■ Work request ■
In the forum thread on Bloch wavefunctions of k-points connected by crystal symmetries, which property is cited to justify the appearance of the delta in the sum?

■ Extract provided ■
------------------------------------------------------------------------
# Unitary matrix that transforms Bloch wavefunctions of k-points connected by crystal symmetries

In the following link https://docs.abinit.org/theory/wavefunctions/#symmetry-properties, there's Eqn. (8) that describes for degenerate states how wavefunctions of k-points connected by symmetry $$\mathcal R$$ are connected (transformed from each other):

$$$$\Psi_{n\bf k} \left( \mathcal R^{-1} \left( \bf r-t \right) \right) = \sum_{\alpha \in \mathcal C_{n\bf k}} D_{\alpha n}\left( \mathcal R \right) \Psi_{\alpha\mathcal R \bf k} \left( \bf r \right)$$$$

My question is, how does one calculate or obtain the matrix elements $$D_{\alpha n}$$?

$$\Psi_{n\bf k} \left( \mathcal R^{-1} \left( \bf r-t \right) \right) = \sum_{\alpha \in \mathcal C_{n\bf k}} D_{\alpha n}\left( \mathcal R \right) \Psi_{\alpha\mathcal R \bf k} \left( \bf r \right)$$
This tells us that $$\Psi_{n\bf k} \left( \mathcal R^{-1} \left( \bf r-t \right) \right)$$ can be written as a linear combination of $$\Psi_{\alpha\mathcal R \bf k} \left( \bf r \right)$$. If we want to know the coefficients of the linear combination, we should just multiply both sides of your equation by $$\Psi^*_{\beta\mathcal R \bf k} \left( \bf r \right)$$ and integrate with respect to $$\mathbf{r}$$.
\begin{align*} \int d\mathbf{r}\ \Psi^*_{\beta \mathcal{R}\mathbf{k}}(\mathbf r)\Psi_{n\bf k} \left( \mathcal R^{-1} \left( \bf r-t \right) \right) &= \sum_{\alpha \in \mathcal C_{n\bf k}} D_{\alpha n}\left( \mathcal R \right) \int d\mathbf{r}\ \Psi^*_{\beta\mathcal R \bf k} \left( \bf r \right)\Psi_{\alpha\mathcal R \bf k} \left( \bf r \right)\\ &= \sum_{\alpha \in \mathcal C_{n\bf k}} D_{\alpha n}\left( \mathcal R \right) \delta_{\alpha\beta} \qquad\text{(because of orthogonality)}\\ &= D_{\beta n}\left( \mathcal R \right) \qquad\text{(using the \delta to do the sum)} \end{align*}
So we have our formula for $$D_{\beta n}$$, as desired!
------------------------------------------------------------------------
■ Data under study ■
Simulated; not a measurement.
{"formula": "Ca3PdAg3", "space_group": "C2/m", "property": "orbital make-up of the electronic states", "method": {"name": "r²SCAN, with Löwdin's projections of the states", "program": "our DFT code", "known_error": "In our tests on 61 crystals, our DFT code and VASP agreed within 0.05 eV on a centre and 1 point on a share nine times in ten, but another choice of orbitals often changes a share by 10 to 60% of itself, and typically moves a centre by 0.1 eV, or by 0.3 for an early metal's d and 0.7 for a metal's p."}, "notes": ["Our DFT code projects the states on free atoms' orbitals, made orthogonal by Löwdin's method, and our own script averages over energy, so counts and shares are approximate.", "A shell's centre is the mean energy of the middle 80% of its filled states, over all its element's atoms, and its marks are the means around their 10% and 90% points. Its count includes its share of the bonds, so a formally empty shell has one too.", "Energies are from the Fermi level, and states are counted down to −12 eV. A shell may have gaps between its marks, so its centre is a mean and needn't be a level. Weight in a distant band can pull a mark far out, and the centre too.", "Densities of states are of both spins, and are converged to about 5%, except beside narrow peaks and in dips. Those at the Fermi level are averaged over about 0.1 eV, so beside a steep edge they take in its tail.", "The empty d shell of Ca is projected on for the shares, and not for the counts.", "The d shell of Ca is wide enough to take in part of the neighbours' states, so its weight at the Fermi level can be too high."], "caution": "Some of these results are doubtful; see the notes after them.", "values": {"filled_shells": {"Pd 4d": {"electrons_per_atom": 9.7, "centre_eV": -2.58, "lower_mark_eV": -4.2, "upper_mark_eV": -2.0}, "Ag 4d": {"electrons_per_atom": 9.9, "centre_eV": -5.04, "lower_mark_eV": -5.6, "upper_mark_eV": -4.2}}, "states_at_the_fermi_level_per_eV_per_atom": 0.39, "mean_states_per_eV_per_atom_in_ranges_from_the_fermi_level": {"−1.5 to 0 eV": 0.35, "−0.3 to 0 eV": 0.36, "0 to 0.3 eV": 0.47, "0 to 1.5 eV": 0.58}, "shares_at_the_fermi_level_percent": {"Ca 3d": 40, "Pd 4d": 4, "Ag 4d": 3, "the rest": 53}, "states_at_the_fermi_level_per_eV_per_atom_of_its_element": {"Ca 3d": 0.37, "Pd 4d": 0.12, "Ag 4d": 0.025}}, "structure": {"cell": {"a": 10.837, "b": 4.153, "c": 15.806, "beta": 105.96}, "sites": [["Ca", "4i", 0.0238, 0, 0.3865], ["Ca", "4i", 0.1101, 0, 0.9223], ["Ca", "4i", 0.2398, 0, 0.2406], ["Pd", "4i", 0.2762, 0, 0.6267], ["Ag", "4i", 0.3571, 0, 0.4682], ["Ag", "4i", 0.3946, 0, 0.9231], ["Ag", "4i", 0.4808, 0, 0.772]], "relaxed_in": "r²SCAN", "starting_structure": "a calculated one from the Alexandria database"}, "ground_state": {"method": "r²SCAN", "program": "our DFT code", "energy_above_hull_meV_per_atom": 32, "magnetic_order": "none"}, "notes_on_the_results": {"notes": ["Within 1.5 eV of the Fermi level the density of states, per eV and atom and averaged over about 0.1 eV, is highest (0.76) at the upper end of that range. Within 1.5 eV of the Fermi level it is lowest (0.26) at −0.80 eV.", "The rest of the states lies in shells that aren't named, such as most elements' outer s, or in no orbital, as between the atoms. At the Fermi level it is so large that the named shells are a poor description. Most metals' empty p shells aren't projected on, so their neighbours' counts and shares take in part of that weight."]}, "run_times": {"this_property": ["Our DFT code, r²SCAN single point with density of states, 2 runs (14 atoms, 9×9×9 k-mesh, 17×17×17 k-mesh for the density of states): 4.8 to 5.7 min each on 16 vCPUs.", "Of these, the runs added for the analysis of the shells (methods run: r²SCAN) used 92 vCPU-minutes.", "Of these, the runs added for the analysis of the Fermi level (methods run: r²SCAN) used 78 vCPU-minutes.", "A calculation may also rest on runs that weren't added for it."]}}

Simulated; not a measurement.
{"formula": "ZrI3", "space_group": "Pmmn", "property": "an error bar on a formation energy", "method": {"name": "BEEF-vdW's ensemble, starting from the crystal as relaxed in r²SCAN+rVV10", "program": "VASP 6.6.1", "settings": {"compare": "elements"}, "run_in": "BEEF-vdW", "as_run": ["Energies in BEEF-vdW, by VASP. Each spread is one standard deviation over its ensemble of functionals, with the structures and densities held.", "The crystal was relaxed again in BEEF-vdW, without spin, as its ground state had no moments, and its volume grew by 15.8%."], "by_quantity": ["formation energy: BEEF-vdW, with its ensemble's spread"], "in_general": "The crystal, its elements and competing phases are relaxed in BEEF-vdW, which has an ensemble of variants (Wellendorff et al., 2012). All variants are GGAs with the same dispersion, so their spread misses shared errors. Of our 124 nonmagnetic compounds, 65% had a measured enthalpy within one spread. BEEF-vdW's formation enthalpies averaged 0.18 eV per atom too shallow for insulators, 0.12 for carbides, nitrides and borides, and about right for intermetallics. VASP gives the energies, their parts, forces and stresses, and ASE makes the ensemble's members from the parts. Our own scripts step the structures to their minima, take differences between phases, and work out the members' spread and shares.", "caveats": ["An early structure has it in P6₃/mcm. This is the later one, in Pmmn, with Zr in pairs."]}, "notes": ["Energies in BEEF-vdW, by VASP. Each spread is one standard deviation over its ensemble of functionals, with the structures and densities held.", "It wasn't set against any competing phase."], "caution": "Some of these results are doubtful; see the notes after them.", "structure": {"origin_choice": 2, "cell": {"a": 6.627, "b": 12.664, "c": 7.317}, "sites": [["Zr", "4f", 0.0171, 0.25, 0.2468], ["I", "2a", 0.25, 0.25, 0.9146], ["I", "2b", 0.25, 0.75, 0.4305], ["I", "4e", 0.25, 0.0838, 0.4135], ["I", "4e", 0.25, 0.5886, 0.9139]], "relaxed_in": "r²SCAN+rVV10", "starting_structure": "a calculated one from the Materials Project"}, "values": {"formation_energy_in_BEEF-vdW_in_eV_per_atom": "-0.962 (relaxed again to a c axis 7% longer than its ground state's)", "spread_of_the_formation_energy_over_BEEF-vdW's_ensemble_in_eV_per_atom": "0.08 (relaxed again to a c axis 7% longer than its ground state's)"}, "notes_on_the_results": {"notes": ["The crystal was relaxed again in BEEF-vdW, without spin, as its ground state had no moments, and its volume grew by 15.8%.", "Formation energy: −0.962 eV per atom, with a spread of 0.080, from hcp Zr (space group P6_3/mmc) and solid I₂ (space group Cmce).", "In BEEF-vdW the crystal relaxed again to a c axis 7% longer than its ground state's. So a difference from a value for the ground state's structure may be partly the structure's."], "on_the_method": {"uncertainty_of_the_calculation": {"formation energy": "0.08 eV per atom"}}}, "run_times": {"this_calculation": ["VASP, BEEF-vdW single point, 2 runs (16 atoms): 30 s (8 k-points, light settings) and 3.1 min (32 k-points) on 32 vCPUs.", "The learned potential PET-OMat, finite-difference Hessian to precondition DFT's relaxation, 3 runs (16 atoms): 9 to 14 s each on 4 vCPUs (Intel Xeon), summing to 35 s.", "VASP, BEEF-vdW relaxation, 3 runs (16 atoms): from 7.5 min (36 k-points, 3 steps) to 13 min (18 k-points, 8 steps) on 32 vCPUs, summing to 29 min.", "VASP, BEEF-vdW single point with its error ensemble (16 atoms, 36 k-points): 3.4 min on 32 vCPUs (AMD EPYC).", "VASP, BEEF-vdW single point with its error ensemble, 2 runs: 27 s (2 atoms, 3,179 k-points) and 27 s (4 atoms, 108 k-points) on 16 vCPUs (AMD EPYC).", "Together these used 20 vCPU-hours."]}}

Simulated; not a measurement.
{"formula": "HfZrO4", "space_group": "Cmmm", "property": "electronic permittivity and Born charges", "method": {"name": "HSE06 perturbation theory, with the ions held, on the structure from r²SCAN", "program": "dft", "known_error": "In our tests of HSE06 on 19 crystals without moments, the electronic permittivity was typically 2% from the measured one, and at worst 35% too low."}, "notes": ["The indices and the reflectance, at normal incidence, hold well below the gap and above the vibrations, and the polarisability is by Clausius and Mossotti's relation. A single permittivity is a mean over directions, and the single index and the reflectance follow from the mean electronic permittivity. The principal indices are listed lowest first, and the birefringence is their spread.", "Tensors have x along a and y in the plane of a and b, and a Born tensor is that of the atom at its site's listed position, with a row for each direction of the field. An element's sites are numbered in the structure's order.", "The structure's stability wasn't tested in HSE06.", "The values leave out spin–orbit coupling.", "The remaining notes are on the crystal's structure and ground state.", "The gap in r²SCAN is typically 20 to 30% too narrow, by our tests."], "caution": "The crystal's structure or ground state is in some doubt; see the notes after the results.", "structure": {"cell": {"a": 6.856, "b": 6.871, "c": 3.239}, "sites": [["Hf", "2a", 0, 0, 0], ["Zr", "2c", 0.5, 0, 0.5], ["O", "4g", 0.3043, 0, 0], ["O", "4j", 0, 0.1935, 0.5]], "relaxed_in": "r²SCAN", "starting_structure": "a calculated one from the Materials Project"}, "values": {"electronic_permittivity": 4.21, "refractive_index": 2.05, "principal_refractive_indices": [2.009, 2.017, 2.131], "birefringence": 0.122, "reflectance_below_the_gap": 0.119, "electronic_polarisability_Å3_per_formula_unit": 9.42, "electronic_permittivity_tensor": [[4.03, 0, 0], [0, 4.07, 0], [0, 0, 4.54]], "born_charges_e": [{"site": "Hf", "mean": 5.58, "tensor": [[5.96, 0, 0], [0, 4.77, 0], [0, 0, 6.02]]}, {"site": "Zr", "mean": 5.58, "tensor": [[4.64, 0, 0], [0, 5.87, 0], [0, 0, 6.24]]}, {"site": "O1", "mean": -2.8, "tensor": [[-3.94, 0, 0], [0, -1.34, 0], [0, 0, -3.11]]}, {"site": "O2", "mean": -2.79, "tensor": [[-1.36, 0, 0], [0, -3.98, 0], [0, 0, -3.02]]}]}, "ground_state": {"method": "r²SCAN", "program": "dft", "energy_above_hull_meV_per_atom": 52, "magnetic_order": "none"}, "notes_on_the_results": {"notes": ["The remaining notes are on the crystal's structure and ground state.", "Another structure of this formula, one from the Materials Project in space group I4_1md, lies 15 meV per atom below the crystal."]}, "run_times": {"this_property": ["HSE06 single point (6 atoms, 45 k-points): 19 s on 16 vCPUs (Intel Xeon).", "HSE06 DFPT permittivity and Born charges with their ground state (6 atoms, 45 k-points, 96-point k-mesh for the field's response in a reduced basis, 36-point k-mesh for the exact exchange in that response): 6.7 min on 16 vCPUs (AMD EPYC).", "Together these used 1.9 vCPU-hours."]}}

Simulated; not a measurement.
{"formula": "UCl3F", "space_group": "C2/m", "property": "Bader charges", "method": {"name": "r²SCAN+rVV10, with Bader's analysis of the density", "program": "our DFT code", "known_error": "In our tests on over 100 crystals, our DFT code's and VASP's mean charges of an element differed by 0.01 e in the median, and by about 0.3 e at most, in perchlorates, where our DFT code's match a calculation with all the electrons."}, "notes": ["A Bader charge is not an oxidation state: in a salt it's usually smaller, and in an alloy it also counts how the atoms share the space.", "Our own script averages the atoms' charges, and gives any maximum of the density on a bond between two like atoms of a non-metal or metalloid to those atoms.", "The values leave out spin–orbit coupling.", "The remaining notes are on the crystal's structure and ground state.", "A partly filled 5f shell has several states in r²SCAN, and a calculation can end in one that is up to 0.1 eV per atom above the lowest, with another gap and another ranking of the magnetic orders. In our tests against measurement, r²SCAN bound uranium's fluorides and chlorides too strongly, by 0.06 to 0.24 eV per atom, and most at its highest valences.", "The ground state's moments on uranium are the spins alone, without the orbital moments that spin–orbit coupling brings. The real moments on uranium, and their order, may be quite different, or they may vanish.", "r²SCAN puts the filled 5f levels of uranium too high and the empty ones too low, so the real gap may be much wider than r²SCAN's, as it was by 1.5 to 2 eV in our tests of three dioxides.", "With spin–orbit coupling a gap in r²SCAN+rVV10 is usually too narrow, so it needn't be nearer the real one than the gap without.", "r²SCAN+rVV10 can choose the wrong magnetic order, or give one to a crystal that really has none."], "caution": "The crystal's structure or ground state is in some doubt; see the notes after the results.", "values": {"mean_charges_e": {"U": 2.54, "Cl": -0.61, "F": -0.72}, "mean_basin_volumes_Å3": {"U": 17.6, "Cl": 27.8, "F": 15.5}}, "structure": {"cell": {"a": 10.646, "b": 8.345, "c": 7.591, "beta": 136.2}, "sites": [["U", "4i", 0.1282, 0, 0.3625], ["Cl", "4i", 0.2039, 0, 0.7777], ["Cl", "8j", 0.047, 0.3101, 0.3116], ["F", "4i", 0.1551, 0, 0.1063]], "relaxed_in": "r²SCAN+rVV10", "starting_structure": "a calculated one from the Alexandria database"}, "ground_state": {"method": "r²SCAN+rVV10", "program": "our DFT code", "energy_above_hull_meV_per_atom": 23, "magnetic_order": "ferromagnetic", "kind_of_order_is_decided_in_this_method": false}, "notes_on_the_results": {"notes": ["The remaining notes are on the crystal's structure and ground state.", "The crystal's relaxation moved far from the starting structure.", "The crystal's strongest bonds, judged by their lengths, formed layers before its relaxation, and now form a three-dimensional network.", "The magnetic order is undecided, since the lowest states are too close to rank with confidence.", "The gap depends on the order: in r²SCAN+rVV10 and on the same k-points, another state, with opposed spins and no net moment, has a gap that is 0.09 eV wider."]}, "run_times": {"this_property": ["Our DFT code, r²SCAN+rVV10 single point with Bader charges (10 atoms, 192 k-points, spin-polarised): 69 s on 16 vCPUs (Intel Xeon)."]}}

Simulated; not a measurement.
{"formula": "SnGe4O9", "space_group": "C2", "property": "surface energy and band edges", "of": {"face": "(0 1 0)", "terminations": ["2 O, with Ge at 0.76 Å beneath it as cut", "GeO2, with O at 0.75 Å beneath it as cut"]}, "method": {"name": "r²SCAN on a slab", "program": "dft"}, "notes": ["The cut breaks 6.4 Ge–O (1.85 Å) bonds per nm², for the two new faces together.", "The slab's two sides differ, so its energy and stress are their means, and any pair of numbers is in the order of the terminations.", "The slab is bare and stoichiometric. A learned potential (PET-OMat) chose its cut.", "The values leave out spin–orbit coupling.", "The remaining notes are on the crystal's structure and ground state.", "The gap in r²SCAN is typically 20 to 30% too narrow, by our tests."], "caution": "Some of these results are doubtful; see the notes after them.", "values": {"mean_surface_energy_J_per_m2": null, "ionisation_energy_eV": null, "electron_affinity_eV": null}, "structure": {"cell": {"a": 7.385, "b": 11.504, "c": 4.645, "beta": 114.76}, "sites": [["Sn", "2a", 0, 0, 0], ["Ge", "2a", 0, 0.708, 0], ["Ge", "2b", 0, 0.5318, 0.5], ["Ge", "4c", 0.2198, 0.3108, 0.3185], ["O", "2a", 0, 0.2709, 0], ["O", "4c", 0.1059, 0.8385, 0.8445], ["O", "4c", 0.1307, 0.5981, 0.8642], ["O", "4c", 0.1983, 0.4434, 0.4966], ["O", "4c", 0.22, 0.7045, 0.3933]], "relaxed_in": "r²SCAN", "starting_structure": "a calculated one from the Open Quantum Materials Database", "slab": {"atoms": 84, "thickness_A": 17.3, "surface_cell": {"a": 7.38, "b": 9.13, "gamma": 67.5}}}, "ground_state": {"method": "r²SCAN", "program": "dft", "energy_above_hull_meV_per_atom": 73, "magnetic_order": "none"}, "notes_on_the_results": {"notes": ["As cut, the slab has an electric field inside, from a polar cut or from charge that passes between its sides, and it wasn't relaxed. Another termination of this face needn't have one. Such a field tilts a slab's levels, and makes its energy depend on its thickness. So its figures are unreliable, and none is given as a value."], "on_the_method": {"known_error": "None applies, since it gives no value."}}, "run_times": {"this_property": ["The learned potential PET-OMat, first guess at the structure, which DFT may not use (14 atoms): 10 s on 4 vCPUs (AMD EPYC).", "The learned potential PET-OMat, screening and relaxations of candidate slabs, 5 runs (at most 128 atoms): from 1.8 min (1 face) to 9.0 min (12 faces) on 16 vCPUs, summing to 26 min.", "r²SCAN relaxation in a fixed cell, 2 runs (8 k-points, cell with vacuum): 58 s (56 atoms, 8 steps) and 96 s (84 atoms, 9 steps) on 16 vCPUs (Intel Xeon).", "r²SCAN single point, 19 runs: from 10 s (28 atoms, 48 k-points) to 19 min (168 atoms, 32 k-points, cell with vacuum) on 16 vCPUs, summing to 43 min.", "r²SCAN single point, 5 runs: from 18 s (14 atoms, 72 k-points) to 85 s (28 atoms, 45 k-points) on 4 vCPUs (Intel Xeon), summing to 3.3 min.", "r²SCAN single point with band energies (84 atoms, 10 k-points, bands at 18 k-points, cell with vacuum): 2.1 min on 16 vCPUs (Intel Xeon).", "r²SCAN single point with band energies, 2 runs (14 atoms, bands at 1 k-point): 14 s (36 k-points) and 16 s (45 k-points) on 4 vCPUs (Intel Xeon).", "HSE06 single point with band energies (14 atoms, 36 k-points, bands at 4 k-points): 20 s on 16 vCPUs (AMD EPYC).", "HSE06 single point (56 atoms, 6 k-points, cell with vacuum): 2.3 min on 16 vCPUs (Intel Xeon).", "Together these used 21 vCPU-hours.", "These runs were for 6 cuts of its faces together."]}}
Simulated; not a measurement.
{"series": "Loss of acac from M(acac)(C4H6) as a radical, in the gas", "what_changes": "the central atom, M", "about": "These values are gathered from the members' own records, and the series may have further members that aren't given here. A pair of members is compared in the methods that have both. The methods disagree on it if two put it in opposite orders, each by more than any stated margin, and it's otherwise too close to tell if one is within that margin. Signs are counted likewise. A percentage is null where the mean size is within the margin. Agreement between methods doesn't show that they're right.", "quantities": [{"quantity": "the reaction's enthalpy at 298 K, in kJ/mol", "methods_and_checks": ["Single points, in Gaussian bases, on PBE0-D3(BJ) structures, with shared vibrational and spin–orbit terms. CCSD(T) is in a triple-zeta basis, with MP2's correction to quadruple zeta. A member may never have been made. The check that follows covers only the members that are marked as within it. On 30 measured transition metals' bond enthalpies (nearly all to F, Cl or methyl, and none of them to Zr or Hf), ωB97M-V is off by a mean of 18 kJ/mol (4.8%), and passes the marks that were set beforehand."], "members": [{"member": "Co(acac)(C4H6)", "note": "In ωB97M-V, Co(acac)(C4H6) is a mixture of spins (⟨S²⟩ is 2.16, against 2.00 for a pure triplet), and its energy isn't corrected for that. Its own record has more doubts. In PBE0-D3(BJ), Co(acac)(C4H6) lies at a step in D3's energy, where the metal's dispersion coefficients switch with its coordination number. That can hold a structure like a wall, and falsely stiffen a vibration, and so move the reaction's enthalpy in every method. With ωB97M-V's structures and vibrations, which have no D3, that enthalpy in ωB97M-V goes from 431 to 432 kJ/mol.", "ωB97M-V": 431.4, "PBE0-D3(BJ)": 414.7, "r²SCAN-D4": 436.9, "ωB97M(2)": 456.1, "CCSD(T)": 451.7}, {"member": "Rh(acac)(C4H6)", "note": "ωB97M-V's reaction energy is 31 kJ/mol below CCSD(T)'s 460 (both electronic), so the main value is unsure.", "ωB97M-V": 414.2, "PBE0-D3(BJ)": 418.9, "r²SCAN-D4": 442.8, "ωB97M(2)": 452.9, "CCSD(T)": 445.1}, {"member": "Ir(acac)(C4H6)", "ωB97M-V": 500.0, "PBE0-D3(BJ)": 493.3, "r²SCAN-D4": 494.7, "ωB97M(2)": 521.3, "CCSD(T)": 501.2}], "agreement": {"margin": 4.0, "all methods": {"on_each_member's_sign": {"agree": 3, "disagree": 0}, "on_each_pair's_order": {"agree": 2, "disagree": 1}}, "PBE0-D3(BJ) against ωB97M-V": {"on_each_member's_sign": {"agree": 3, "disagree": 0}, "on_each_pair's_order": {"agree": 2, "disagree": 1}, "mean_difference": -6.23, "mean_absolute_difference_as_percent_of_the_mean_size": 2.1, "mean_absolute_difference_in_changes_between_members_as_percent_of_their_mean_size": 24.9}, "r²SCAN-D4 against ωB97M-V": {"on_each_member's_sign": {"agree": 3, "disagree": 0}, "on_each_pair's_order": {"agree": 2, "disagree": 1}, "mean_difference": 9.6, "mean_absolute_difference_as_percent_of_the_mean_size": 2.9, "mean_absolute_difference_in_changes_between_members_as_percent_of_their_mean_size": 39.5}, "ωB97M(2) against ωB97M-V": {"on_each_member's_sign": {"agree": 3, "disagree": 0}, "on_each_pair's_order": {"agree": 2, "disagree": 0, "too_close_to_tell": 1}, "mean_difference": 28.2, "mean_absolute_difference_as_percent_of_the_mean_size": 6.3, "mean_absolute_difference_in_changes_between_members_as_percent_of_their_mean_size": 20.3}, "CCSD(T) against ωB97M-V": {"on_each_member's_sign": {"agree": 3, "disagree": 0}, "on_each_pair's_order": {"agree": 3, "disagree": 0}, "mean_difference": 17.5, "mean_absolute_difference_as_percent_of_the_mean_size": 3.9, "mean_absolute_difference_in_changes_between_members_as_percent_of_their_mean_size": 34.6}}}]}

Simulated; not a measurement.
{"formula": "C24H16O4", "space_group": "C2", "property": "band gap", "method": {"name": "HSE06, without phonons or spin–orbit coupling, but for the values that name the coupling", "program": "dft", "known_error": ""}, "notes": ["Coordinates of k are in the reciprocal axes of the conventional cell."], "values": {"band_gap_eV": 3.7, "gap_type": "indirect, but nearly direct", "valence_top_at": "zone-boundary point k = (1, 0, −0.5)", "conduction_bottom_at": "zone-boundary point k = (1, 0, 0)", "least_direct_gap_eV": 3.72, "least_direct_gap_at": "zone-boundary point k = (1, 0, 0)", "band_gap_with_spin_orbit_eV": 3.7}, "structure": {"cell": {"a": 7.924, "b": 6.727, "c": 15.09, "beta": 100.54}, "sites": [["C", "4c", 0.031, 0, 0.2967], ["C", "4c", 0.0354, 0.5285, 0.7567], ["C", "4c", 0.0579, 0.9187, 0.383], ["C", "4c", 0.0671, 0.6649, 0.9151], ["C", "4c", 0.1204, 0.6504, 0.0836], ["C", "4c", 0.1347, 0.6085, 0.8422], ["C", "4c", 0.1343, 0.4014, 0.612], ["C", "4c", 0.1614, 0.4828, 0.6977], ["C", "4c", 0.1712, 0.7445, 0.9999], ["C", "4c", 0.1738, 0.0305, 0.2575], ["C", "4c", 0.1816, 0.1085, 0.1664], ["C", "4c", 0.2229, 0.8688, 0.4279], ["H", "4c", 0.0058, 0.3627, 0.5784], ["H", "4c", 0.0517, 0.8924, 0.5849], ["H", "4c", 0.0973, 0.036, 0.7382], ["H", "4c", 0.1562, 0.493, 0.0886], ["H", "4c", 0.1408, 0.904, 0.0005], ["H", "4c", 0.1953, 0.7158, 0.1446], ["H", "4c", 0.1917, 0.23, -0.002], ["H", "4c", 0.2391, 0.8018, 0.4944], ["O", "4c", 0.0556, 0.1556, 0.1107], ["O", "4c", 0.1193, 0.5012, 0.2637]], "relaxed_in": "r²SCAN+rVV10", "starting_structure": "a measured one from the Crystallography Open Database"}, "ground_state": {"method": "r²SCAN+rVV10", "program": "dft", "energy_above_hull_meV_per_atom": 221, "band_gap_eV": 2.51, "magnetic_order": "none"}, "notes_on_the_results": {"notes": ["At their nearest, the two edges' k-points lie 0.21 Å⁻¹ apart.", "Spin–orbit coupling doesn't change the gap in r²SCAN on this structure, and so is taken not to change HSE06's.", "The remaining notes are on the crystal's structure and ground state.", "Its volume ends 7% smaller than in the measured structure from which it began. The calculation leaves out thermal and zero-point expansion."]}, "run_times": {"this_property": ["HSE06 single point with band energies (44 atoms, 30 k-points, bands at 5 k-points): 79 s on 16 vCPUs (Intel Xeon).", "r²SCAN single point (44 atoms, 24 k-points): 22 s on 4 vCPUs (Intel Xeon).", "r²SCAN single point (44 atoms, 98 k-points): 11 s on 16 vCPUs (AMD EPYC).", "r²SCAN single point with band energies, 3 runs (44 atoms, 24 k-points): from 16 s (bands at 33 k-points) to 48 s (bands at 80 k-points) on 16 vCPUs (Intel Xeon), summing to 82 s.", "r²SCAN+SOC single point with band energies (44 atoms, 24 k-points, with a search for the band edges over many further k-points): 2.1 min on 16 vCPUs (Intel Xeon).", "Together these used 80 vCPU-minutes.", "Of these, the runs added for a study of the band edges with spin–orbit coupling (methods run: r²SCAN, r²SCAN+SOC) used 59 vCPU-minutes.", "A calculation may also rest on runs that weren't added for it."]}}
------------------------------------------------------------------------
■ Written response ■
Orthogonality